The Department of Justice on Monday announced it will investigate the practices of the Louisville Metropolitan Police Department, which was heavily criticized following the killing of Breonna Taylor, an unarmed Black woman accidentally shot during a no-knock drug search last March.
“We will follow the facts and the law wherever they lead,” US attorney general Merrick Garland said on Monday announcing the probe, which will scrutinize the LMPD’s record on searches, stops, seizure, training, discipline, and response to protests.
This type of federal investigation is often the precursor to mutual agreements between local governments and the DOJ to reform policing practices.

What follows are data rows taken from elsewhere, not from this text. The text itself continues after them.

Neither calculated nor measured, every value below is a machine-learned model's estimate of what the named method would find. Some random noise has been added.

What does ML-predicted HSE06 give for the pair binding strength (energy by which the neutral pair lies below its separate neutral constituents) of a single H atom replacing O as a nearest neighbour of N at an interstitial site in orthorhombic Si2N2O? about 5.3 eV.
For the Cr(110)/TaN(001) (rock salt structure) stack with C at 3.5 atoms per nm² between the layers (remark: this method has passed no lab check, and failed one on pairs that react), the relaxed work of adhesion at the ML-predicted r2SCAN+rVV10 level of theory is about 3.32 J/m².
At the ML-predicted HSE06 level, the neutral binding energy (referenced to the two isolated neutral defects, positive if pairing is favoured) for the Al-on-Si substitution and an interstitial Zr atom side by side in Si (Fd-3m) is about 2.2 eV.
The ML-predicted r2SCAN data give the relaxed film-substrate work of separation for an overlayer of Ni(111) on BaF2(111) (fluorite structure) with an amount of F equivalent to 1/4 ML at the buried interface (remark: not checked against measurements) as 0.63 J/m².
Result for In occupying one Si site next to substitutional Br on the C site in 3C-SiC, ML-predicted HSE06 level, pairing energy (isolated neutral defects minus neutral pair, positive if bound): 2.9 eV.
For a system consisting of an extra Au atom between lattice sites at the interface of Ti3Rh5 on Si(110) (remark: an idealized interface), the ML-predicted r2SCAN solute segregation energy (energy with the dopant at its preferred interface site less that with it in the semiconductor) is -2.6 eV.
The relaxed work of separation that ML-predicted r2SCAN assigns to the TiN(001)/CrB-type NbB(010) junction incorporating O at an areal density of 4.8 nm^-2 (remark: not checked against measurements) is 1.2 J/m².
For the pair binding energy for GaP (F-43m) containing one Br atom in place of a host P atom and an interstitial Pd atom as nearest neighbours (remark: all defects neutral), the ML-predicted HSE06 value is 0.8 eV.
The ML-predicted r2SCAN segregation energy (best interface site versus semiconductor bulk, negative values favour pile-up) for an extra Ru atom between lattice sites at the interface of Si(110) with an overlayer of Ir (remark: an idealized interface) is -2.1 eV.
The predicted film-substrate work of separation (including relaxation, with the impurity remaining on the surface where it is more stable) for the AgMg(110)/rhombohedral MoB2-type MoB2(10-14) stack with a sheet density of 6.4e14 O atoms per cm² between the layers (remark: not checked against measurements), using ML-predicted r2SCAN, is 1.9 J/m².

If findings of unlawful practices are made, and cities don’t reach an agreement with the DOJ on altering them, the Justice Department can bring a lawsuit to seek court-mandated changes.
Last week, the DOJ announced a similar “pattern or practice” investigation of the Minneapolis Police Department, following the conviction of Derek Chauvin for the murder of George Floyd..
“All of these steps will be taken with one goal in mind: to ensure that policing policy and practices are constitutional and lawful,” Mr Garland added. “That is the same goal of our investigation in Minneapolis, and of every pattern or practice investigation the department undertakes.”
More than a year after she was killed, Ms Taylor’s family said they were still seeking justice for victims of police brutality and changes within the LMPD.
“Today justice has been served but we are not fighting for justice for all of the victims and families for haven’t received theirs,” Tamika Palmer, Ms Taylor’s mother, said in reaction to the recent guilty verdict in the murder trial of former Minneapolis police officer Derek Chauvin. “This isn’t over.”
Kenneth Walker, Ms Taylor’s boyfriend, who was in the apartment with her the night she was killed and fired his gun at police in self-defense, also responded to the verdict recently, writing “LMPD take notes” on Facebook.
The Trump administration significantly reduced the use of federal and local law enforcement agreements, which are known as consent decrees, and only launched one pattern or practice investigation during its four years.
Following Ms Taylor’s death, the city of Louisville settled with the Taylor family for $12 million and banned no-knock warrants under a new provision called “Breonna’s Law.” This April, the state followed suit, with a partial ban on no-knock warrants.
These changes, however, are unlikely to affect what Black residents of Louisville say is a long history excessive policing that began well before Ms Taylor was killed.
The Louisville Courier Journal reported in 2019 that Black people were three times more likely to be searched during traffic stops than white people, six times more likely to be cited for marijuana possession, and shot by police at a rate nearly twice their share in the population.